**What is needed:**
Only a number is wanted here. Tally the lines of the data that contain "doubtful".

= Beginning of Section =

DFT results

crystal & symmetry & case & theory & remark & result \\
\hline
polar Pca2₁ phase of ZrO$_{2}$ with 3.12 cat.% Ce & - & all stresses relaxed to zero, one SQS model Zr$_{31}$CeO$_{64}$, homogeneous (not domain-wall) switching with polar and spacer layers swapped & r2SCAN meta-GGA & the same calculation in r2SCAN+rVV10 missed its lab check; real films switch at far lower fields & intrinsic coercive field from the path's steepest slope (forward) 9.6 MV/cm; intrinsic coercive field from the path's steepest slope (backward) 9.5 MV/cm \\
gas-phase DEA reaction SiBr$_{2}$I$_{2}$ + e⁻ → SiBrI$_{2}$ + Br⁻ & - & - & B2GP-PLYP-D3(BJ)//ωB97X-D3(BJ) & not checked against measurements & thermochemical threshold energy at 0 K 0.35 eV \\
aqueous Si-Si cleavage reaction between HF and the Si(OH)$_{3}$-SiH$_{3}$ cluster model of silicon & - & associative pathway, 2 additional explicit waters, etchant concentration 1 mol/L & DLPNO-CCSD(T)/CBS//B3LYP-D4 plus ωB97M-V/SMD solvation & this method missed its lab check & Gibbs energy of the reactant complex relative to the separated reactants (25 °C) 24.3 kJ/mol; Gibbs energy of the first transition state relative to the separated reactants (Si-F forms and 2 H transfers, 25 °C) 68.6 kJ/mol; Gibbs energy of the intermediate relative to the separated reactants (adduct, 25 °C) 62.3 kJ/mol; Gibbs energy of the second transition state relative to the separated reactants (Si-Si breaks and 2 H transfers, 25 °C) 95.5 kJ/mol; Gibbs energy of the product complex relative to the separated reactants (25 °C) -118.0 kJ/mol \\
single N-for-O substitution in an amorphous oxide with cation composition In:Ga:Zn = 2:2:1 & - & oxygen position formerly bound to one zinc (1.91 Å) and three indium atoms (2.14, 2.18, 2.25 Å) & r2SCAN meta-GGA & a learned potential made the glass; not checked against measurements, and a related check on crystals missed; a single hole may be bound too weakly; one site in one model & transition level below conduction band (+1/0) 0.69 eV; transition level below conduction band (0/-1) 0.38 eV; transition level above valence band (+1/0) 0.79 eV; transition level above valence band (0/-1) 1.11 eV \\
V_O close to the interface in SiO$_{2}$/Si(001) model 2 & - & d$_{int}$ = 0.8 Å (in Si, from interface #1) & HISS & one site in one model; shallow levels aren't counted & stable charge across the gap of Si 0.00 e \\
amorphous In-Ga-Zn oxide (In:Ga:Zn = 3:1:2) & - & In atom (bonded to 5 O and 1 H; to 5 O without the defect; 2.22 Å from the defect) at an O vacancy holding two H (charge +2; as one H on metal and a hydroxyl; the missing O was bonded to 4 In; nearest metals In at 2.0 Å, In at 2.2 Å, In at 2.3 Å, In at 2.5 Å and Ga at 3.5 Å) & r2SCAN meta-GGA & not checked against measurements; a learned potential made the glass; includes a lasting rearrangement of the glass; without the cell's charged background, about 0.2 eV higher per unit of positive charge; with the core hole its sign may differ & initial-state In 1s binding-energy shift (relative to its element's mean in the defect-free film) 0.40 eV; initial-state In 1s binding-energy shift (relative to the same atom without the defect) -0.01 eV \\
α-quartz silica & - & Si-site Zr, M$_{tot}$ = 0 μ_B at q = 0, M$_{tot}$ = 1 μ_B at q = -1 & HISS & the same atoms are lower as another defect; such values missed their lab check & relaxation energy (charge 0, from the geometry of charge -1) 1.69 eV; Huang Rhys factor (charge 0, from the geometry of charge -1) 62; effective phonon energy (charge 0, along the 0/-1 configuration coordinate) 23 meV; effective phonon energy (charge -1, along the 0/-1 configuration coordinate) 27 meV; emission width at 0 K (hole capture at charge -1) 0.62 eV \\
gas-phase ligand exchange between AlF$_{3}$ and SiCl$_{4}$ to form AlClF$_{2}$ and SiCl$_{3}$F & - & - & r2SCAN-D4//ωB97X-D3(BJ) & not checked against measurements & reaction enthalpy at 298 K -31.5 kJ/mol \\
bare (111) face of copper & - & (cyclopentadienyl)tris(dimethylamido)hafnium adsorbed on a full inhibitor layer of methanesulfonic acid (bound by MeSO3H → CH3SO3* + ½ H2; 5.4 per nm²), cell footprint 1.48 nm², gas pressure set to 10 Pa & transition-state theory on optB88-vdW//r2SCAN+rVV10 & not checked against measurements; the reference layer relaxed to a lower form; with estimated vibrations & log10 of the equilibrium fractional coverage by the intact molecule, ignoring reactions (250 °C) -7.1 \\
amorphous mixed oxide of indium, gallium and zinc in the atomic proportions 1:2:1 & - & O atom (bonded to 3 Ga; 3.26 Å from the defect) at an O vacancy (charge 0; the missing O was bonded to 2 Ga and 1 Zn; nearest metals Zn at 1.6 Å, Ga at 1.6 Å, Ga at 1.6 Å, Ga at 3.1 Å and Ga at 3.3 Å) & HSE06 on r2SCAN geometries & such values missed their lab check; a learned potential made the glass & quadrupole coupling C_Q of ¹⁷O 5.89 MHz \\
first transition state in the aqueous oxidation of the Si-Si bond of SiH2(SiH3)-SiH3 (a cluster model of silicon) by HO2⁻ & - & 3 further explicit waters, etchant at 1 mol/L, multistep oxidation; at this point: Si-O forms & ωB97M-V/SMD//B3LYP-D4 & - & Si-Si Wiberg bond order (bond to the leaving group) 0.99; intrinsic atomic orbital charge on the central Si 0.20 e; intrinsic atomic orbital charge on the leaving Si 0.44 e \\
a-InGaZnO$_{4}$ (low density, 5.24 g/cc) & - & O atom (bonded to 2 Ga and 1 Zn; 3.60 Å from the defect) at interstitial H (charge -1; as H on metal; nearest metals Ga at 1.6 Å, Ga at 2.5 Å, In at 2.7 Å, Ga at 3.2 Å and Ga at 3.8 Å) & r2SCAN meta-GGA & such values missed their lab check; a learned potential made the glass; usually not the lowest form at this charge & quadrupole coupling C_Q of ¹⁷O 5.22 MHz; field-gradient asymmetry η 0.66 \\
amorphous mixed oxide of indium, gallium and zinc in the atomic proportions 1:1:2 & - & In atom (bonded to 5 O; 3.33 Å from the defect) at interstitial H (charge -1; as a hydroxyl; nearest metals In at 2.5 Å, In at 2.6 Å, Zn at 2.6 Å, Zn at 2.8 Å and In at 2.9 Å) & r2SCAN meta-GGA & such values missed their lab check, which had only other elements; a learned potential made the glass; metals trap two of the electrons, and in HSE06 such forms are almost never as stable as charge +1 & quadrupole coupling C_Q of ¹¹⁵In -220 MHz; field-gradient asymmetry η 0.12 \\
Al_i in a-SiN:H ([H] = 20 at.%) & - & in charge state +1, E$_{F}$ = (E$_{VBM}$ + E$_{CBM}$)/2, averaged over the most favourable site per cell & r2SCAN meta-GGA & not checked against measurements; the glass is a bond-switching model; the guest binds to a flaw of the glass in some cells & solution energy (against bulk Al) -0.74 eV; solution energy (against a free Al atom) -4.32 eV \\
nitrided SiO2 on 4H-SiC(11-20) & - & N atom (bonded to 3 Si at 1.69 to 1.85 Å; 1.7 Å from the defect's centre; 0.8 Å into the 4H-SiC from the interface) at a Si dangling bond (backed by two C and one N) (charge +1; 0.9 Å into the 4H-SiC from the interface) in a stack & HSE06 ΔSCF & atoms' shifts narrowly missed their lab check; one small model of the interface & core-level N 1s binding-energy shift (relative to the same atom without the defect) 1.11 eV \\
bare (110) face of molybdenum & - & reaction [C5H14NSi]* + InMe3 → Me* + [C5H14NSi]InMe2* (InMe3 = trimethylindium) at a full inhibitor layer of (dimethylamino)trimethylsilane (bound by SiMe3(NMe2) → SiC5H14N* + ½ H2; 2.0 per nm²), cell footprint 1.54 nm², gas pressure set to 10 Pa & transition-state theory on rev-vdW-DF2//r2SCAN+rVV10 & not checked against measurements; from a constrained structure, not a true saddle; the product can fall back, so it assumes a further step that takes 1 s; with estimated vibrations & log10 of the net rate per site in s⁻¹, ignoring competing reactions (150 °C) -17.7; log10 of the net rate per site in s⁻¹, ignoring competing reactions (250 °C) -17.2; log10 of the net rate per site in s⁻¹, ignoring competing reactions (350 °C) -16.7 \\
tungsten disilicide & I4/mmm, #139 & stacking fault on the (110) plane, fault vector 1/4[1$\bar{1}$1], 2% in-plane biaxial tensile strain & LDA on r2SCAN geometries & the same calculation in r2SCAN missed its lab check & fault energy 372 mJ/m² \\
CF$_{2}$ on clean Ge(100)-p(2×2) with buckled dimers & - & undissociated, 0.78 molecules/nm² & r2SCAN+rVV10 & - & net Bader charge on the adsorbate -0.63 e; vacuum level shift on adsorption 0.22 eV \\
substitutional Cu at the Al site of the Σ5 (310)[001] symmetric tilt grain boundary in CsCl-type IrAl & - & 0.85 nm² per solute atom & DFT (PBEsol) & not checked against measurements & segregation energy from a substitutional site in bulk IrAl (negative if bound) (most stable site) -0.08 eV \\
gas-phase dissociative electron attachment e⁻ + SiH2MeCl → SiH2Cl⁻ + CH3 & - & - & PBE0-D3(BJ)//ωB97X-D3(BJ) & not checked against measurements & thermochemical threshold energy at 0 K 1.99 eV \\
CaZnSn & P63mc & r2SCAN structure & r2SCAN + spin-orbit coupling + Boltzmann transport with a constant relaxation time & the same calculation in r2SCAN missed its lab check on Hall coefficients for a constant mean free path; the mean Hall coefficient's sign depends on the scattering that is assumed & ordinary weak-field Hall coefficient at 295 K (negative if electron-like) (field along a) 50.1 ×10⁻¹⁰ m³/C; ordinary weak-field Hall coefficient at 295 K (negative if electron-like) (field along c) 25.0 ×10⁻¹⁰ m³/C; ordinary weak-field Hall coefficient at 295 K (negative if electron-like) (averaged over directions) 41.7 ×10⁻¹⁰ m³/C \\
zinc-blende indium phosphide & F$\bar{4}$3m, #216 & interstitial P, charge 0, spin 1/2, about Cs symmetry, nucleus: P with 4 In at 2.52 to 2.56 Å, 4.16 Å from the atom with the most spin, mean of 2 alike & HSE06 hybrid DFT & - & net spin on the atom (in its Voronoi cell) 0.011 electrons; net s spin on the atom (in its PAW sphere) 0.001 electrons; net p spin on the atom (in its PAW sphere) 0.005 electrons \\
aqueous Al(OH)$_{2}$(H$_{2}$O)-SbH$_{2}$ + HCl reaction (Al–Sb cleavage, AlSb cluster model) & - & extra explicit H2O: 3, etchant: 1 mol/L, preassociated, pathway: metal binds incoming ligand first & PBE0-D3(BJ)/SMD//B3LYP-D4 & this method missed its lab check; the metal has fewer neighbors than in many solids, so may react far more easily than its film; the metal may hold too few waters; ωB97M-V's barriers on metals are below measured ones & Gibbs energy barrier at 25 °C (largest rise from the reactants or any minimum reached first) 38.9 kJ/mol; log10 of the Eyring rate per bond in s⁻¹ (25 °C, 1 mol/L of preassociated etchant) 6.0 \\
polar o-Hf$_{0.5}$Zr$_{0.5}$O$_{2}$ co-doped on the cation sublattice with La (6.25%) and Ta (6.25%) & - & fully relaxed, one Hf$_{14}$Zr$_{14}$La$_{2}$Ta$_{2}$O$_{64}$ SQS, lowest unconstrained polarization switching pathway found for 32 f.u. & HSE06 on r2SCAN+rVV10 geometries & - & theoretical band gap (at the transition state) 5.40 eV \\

= End of Section =
= Beginning of Section =

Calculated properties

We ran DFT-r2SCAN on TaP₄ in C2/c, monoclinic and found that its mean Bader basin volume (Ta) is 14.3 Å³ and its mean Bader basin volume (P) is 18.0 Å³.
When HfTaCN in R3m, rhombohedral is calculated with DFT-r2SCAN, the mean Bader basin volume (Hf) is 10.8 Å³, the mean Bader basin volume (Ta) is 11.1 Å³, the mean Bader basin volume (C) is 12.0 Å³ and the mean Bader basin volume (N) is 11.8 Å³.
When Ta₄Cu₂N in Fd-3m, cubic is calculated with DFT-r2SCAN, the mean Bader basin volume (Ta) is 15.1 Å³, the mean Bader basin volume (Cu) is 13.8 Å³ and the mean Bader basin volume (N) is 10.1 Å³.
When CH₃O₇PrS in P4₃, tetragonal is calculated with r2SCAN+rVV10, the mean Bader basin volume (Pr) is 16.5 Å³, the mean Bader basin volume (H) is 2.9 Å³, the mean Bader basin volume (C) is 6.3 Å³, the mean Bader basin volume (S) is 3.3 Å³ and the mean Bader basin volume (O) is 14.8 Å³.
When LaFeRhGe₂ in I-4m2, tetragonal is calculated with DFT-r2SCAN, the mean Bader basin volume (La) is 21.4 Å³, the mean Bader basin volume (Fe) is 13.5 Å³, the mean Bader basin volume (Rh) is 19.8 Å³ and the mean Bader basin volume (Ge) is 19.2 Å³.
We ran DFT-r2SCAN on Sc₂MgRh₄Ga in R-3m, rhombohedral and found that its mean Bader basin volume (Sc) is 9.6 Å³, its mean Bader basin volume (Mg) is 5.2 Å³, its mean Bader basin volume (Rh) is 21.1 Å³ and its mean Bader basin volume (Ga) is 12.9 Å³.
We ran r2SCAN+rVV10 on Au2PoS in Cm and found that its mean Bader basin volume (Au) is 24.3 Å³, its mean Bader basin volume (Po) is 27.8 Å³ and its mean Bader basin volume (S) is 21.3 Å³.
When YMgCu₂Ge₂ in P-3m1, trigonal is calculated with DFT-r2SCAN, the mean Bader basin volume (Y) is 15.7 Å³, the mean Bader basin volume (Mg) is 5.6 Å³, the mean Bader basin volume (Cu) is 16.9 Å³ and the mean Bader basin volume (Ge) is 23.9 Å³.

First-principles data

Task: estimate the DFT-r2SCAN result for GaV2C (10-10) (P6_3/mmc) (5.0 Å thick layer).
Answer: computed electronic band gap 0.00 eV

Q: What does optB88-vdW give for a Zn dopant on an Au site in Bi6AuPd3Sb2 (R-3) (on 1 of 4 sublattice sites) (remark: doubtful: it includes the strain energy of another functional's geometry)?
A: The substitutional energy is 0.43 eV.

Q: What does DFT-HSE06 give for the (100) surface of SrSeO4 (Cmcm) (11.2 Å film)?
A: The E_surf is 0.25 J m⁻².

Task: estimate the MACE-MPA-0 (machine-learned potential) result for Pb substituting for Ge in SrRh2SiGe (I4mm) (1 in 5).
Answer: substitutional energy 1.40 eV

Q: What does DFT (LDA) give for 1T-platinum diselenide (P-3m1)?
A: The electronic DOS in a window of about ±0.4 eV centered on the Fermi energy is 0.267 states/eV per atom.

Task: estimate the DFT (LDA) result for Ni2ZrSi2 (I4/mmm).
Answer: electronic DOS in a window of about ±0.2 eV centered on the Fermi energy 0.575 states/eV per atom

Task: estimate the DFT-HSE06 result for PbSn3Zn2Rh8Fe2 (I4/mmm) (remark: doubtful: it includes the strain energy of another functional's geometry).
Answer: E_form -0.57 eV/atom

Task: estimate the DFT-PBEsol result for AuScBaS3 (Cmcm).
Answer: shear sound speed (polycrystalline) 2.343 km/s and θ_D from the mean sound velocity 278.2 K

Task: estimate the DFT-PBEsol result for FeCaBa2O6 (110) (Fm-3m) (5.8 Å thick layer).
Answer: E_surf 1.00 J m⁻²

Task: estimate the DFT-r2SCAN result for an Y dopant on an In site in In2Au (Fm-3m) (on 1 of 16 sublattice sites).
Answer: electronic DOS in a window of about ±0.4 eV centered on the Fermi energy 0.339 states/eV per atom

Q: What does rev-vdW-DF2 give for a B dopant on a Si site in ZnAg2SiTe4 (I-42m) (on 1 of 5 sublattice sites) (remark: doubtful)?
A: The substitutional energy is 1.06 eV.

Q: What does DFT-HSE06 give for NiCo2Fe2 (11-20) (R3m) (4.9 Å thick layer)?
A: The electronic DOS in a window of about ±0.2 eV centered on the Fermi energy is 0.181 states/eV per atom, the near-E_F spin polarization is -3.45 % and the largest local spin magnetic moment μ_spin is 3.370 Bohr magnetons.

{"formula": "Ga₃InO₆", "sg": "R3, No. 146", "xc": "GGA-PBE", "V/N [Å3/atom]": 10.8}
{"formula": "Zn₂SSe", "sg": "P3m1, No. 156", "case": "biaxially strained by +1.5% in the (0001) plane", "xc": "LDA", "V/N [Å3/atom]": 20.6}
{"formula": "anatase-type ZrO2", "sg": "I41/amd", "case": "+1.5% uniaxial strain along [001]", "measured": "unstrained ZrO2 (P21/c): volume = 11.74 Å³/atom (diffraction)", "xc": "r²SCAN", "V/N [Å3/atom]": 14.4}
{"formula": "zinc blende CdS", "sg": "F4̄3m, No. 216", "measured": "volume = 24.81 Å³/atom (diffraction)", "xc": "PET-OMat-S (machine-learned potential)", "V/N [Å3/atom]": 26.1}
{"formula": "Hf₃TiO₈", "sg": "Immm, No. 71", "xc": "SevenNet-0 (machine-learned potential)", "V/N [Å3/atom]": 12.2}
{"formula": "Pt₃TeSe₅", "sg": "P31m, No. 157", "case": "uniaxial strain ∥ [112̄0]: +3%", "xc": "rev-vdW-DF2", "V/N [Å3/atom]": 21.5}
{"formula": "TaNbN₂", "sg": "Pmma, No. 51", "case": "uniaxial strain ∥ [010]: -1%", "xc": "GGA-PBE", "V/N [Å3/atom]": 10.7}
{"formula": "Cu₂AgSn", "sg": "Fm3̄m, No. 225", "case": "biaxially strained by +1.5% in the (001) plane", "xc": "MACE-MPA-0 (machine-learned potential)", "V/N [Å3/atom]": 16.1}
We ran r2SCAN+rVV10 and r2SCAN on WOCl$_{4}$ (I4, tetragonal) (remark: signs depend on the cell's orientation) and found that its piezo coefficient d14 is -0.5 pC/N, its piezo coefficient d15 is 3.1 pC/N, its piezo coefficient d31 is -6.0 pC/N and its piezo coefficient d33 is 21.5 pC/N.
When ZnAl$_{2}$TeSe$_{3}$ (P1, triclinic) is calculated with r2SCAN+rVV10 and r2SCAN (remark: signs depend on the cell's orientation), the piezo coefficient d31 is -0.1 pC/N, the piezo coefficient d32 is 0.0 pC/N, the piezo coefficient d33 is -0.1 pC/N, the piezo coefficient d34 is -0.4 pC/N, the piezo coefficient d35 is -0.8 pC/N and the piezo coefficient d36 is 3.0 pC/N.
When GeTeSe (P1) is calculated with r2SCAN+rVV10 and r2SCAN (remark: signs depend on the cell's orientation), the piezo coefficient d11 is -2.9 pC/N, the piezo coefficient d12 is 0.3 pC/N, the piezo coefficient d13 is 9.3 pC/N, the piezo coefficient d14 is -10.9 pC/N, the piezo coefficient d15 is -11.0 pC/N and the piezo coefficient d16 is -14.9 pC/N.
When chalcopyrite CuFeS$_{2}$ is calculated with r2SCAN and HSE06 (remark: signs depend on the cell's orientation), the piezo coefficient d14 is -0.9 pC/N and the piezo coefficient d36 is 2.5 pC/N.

= End of Section =
= Beginning of Section =

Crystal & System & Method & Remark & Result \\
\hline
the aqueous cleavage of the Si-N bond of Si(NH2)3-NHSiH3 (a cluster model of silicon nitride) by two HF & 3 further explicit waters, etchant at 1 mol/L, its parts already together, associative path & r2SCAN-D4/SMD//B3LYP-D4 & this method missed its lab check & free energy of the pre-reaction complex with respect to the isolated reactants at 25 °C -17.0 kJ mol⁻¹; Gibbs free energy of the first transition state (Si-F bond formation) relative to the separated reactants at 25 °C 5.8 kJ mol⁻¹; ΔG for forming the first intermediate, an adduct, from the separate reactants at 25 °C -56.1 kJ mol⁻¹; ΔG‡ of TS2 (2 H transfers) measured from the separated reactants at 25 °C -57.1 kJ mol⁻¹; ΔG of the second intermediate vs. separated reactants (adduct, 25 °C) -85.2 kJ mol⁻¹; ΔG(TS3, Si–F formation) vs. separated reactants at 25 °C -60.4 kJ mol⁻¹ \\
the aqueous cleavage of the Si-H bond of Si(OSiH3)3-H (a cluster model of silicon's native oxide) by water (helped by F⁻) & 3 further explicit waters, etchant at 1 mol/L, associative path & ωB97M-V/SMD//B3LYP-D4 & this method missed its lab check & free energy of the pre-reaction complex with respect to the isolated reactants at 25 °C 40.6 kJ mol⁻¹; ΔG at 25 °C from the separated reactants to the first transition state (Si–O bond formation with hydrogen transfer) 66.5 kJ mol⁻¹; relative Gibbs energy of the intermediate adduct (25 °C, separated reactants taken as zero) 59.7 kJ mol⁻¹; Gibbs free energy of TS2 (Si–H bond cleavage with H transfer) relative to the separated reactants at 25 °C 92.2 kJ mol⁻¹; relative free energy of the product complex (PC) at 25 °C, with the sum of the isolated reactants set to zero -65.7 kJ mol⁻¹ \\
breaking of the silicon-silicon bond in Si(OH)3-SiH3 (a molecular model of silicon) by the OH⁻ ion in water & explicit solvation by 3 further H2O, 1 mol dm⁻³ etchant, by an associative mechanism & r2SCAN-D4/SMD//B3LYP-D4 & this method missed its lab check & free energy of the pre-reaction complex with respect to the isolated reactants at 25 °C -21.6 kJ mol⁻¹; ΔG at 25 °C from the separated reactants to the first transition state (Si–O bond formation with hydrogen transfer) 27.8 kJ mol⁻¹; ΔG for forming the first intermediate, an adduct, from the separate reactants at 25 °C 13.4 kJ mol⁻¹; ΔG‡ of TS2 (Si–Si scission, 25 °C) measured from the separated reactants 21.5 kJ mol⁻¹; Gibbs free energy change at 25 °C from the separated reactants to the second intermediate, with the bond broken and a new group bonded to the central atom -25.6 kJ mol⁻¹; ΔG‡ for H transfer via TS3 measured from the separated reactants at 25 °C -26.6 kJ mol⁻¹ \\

= End of Section =

**Worked solution:**
3